Input: heights = [[1,2,1,1,1],[1,2,1,2,1],[1,2,1,2,1],[1,2,1,2,1],[1,1,1,2,1]]
Output: 0
Explanation: This route does not require any effort.

Constraints:

rows == heights.length
columns == heights[i].length
1 <= rows, columns <= 100
1 <= heights[i][j] <= 10⁶

Solution

path-with-minimum-effort.py

class Solution:
    def minimumEffortPath(self, heights: List[List[int]]) -> int:
        rows, cols = len(heights), len(heights[0])

        def good(k):
            queue = deque([(0, 0)])
            visited = set([(0, 0)])

            while queue:
                x, y = queue.popleft()

                if x == rows - 1 and y == cols - 1:
                    return True

                for dx, dy in ([(x + 1, y), (x - 1, y), (x, y + 1), (x, y - 1)]):
                    if 0 <= dx < rows and 0 <= dy < cols and (dx, dy) not in visited and abs(heights[dx][dy] - heights[x][y]) <= k:
                        queue.append((dx, dy))
                        visited.add((dx, dy))

            return False

        left, right = 0, 10 ** 6

        while left < right:
            mid = left + (right - left) // 2

            if good(mid):
                right = mid
            else:
                left = mid + 1

        return left

→ ACTIVITY 1
According to the provided text, what value does the function good(k) return when the while loop over the queue ends without reaching the last cell?
→ ACTIVITY 2
Decide whether each of these statements agrees with the provided text, replying yes or no and quoting the words that settle it: (a) The number of rows can be as high as 500. (b) The initial value of right is 10 ** 6. (c) The route in the explanation requires some effort.

→ INFORMATION SHOWN

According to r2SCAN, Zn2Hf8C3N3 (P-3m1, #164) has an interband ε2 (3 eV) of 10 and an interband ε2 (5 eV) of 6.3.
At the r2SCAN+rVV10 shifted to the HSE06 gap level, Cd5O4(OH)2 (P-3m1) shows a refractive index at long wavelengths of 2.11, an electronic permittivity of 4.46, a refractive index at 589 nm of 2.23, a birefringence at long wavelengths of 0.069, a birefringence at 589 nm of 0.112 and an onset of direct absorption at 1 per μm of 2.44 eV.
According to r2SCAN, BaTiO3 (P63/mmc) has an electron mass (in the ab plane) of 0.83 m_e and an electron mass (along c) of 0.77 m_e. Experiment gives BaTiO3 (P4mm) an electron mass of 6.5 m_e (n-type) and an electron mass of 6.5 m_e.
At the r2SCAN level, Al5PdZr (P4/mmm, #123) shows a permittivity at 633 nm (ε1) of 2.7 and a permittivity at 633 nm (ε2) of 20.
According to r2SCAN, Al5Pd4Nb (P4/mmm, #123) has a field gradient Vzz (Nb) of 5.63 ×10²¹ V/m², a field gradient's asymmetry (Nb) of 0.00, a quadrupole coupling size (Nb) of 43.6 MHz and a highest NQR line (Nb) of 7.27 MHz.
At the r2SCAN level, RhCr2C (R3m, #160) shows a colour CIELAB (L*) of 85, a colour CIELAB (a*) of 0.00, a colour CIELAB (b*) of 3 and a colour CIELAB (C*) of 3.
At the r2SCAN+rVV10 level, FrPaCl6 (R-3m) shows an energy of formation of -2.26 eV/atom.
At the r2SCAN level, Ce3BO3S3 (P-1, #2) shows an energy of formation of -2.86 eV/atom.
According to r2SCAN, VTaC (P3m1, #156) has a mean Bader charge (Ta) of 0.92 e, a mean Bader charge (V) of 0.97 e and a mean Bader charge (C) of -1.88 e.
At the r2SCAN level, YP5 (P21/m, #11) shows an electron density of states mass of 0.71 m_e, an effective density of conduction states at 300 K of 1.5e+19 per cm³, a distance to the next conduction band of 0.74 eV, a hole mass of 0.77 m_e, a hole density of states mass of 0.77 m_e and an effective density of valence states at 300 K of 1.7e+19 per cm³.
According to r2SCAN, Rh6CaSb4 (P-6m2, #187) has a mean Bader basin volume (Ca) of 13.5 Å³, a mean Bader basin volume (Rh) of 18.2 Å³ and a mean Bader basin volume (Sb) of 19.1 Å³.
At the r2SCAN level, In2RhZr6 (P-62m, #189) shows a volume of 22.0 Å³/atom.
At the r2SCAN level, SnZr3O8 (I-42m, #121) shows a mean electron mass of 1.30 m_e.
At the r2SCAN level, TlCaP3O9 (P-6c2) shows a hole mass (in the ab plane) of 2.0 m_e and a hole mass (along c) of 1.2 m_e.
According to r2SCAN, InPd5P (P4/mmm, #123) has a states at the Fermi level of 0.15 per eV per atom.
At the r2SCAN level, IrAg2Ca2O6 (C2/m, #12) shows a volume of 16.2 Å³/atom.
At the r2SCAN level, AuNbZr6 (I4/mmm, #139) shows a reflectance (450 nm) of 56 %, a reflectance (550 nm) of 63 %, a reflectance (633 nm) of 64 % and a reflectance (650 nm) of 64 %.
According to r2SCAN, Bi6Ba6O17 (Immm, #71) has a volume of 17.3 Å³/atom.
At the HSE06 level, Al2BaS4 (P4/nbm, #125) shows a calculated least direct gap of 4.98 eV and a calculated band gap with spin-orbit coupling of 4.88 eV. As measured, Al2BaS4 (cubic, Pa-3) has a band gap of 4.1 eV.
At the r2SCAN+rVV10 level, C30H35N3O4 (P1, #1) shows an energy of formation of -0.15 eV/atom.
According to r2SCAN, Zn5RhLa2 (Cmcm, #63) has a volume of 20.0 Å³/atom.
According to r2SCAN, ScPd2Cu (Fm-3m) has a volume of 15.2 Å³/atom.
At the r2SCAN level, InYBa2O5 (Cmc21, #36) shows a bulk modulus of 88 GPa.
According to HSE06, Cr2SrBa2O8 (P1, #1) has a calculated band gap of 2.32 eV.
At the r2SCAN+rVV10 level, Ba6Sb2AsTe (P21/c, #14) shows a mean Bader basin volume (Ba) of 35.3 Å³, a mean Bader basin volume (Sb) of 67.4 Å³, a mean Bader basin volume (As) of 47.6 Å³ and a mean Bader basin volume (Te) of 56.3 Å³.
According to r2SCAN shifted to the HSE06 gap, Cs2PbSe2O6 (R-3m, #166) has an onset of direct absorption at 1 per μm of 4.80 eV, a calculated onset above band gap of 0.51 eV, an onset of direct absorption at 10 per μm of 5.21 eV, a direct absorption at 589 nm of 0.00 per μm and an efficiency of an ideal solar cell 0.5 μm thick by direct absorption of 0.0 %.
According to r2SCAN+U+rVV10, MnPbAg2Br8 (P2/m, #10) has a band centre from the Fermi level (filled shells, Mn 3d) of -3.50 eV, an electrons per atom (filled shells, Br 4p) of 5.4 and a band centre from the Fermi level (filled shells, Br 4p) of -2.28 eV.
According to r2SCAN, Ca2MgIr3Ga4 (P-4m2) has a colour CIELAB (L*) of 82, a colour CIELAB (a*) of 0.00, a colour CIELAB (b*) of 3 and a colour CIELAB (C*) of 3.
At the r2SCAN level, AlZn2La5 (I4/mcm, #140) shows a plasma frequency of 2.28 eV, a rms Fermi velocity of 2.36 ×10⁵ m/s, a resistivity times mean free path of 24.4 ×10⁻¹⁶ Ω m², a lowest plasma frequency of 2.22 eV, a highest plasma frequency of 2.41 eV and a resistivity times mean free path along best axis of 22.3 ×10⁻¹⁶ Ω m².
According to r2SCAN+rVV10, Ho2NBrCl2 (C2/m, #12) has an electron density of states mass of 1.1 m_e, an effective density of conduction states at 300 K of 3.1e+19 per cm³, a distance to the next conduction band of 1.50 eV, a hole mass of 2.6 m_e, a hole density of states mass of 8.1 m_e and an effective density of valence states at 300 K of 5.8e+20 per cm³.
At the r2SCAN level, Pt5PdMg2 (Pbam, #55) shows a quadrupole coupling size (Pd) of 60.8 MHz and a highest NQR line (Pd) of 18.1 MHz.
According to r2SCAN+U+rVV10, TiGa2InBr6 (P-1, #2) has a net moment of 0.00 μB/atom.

→ RESPONSE 1
It returns False.

→ RESPONSE 2
(a) No: "1 <= rows, columns <= 100".
(b) Yes: "left, right = 0, 10 ** 6".
(c) No: "This route does not require any effort."